Work required » According to the passage on FILESTREAM, which cache is used in place of the SQL server cache when files are manipulated?

Passage shown »
▽

When to use FILESTREAM?
When applications need to store large files i.e. larger than 1 MB and also don’t want to affect database performance in reading the data, the use of FILESTREAM will provide a better solution. Also one can use this for developing applications that use a middle tier for application logic.
For smaller files, still one can safely store in columns with datatype varbinary(max) BLOBs in the database which would provide better streaming performance for small files.
Advantages
FILESTREAM enables the database to store un-structured (files, documents, images, videos etc) data on the file systems and still use the SQL SERVER Engine.
It uses Windows API’s for streaming the files.
When manipulating files, instead of using the SQL server cache, it uses Windows system cache.
SQL Server backup and recovery models support these files also along with the database. Only a single backup command is issued to back up the database and the FILESTREAM data.
All insert, update, delete, search queries will also work for this unstructured data.
FILESTREAM data is secured by granting permissions at the table or column level, similar to the manner in which any other data is secured. Only if you have permissions to the FILESTREAM column in a table, you can access its associated files.

△

Source material »
▽

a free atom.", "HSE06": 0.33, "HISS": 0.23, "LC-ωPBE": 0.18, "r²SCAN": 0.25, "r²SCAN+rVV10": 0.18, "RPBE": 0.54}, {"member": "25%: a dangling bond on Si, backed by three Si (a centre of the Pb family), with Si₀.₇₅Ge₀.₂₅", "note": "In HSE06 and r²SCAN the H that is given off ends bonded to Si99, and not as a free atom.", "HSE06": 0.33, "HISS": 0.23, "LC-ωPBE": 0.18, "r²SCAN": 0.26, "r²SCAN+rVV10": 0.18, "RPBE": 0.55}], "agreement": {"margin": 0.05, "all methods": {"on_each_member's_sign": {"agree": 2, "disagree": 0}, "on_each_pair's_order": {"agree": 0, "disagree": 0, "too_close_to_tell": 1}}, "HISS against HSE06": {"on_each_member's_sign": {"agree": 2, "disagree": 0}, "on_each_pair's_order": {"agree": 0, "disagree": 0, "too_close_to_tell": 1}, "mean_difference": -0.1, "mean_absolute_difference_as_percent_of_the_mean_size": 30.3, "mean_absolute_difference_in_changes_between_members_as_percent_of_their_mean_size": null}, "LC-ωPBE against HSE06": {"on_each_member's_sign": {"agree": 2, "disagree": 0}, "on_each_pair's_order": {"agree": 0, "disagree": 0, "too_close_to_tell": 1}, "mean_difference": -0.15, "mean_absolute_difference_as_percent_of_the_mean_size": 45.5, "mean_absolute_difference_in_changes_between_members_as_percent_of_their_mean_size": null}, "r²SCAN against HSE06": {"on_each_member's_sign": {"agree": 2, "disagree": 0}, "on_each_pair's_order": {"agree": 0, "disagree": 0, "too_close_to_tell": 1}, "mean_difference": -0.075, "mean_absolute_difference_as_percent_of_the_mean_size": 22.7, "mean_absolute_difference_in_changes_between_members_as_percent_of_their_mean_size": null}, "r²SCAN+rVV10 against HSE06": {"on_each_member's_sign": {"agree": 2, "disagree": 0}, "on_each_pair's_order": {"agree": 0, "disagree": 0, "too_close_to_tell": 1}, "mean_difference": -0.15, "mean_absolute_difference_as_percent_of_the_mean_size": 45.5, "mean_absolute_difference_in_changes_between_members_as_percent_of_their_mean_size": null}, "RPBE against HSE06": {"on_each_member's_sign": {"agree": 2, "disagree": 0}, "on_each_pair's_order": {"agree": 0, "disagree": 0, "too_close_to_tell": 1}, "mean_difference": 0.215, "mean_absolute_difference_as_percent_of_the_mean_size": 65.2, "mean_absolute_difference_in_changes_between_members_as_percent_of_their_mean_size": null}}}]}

△
▽

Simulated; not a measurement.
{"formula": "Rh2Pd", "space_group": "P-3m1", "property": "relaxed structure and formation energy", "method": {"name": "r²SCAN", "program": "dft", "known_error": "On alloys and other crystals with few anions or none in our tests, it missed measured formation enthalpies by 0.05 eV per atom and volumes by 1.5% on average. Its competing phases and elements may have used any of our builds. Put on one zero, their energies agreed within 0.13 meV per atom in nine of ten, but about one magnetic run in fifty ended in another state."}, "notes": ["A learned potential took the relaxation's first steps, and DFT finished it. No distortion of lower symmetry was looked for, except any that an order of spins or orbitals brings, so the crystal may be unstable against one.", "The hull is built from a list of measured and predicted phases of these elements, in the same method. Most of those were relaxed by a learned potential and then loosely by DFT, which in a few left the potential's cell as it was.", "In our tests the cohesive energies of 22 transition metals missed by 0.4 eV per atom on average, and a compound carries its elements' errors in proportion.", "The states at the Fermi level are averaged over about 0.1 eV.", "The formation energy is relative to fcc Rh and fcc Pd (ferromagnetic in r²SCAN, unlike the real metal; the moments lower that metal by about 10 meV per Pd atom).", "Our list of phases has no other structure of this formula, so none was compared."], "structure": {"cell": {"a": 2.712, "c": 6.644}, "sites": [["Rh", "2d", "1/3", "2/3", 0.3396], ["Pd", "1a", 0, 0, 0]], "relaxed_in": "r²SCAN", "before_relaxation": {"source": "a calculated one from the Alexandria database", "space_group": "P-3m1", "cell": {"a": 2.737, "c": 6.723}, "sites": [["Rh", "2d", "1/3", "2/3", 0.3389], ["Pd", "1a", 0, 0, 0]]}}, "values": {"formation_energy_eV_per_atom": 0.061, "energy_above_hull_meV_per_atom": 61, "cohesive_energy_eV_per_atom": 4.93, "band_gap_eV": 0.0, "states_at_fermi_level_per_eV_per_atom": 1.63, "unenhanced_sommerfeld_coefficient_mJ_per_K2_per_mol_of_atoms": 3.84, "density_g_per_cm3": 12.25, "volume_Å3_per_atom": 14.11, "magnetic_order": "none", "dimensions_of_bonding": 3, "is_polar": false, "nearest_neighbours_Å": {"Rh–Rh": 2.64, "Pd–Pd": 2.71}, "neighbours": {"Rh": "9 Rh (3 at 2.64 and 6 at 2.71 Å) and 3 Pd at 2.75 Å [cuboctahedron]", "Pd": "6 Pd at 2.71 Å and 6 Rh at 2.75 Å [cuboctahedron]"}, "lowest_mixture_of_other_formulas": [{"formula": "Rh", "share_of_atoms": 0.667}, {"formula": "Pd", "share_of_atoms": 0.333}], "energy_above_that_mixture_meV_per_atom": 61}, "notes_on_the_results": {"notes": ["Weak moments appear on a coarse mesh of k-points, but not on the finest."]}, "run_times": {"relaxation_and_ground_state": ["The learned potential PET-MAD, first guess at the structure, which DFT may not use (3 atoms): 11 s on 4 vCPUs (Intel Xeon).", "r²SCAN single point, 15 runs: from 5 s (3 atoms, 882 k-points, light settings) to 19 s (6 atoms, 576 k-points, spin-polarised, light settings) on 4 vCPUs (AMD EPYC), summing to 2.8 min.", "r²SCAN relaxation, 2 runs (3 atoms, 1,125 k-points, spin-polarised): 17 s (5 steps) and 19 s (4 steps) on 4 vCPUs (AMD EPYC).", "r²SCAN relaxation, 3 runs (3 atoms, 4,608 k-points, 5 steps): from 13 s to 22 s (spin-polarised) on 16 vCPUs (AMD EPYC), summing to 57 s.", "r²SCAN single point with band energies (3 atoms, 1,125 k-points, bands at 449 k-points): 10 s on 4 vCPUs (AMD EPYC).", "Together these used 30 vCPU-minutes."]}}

△

Task answer » The Windows system cache.